#### What to work on:
Reproduce exactly, and only, the lines below from the one containing "- orthorhombic CsAlSe<sub>2</sub>" through the one containing "- tetragonal Ru<sub>6</sub>ZnSi".
----------------------------------------
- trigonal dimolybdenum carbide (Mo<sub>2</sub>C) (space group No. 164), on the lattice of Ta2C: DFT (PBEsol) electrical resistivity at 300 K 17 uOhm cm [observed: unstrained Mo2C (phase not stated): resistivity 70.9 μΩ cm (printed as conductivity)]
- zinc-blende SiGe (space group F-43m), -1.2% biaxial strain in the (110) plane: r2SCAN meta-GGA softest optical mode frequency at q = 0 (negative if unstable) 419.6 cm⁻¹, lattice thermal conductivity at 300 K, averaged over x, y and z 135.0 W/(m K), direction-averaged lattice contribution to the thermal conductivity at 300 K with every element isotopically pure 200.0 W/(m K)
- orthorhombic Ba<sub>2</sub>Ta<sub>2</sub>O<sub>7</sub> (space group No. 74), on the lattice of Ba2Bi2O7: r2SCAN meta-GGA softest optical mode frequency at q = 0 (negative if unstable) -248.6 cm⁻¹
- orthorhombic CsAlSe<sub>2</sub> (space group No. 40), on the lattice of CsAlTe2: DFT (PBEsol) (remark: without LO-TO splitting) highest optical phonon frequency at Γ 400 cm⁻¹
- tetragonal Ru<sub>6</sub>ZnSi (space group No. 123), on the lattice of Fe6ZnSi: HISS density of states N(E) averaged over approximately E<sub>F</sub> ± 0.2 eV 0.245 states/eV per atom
----------------------------------------
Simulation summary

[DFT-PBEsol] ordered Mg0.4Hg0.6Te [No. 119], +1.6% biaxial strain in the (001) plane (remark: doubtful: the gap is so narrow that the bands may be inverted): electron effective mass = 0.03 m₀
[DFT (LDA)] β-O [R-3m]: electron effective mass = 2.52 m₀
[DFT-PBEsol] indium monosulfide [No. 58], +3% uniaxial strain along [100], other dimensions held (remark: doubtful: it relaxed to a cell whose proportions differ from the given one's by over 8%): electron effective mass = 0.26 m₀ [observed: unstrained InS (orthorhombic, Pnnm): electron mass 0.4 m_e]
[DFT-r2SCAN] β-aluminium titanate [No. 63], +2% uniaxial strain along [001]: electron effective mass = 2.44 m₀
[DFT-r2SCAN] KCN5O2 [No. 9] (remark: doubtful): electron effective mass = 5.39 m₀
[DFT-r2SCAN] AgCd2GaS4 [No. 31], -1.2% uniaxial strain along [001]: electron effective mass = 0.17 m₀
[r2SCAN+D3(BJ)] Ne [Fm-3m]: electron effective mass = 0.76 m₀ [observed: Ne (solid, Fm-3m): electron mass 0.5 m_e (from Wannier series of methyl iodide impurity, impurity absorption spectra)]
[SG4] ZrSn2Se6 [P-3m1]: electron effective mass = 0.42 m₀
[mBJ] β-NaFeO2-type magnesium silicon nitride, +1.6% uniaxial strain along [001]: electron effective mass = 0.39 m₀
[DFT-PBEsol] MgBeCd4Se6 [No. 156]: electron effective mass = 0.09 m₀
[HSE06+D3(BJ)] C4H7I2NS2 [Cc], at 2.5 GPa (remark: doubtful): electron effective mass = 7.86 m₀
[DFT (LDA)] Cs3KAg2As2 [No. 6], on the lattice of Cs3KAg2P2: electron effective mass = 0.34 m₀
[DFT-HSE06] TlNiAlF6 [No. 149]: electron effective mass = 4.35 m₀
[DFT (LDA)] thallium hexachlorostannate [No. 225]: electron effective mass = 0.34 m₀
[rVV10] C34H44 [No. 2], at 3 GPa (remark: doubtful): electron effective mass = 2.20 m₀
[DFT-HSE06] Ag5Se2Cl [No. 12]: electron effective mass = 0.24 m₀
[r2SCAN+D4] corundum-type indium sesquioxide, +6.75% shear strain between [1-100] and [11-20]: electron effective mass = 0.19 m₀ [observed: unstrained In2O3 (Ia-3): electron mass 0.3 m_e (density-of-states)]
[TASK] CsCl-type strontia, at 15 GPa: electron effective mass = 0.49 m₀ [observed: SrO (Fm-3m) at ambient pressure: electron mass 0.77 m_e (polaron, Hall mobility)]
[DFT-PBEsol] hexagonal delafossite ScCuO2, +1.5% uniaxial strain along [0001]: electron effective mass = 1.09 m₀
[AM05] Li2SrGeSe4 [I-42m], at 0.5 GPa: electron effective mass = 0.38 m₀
----------------------------------------
#### Task response:
- orthorhombic CsAlSe<sub>2</sub> (space group No. 40), on the lattice of CsAlTe2: DFT (PBEsol) (remark: without LO-TO splitting) highest optical phonon frequency at Γ 400 cm⁻¹
- tetragonal Ru<sub>6</sub>ZnSi (space group No. 123), on the lattice of Fe6ZnSi: HISS density of states N(E) averaged over approximately E<sub>F</sub> ± 0.2 eV 0.245 states/eV per atom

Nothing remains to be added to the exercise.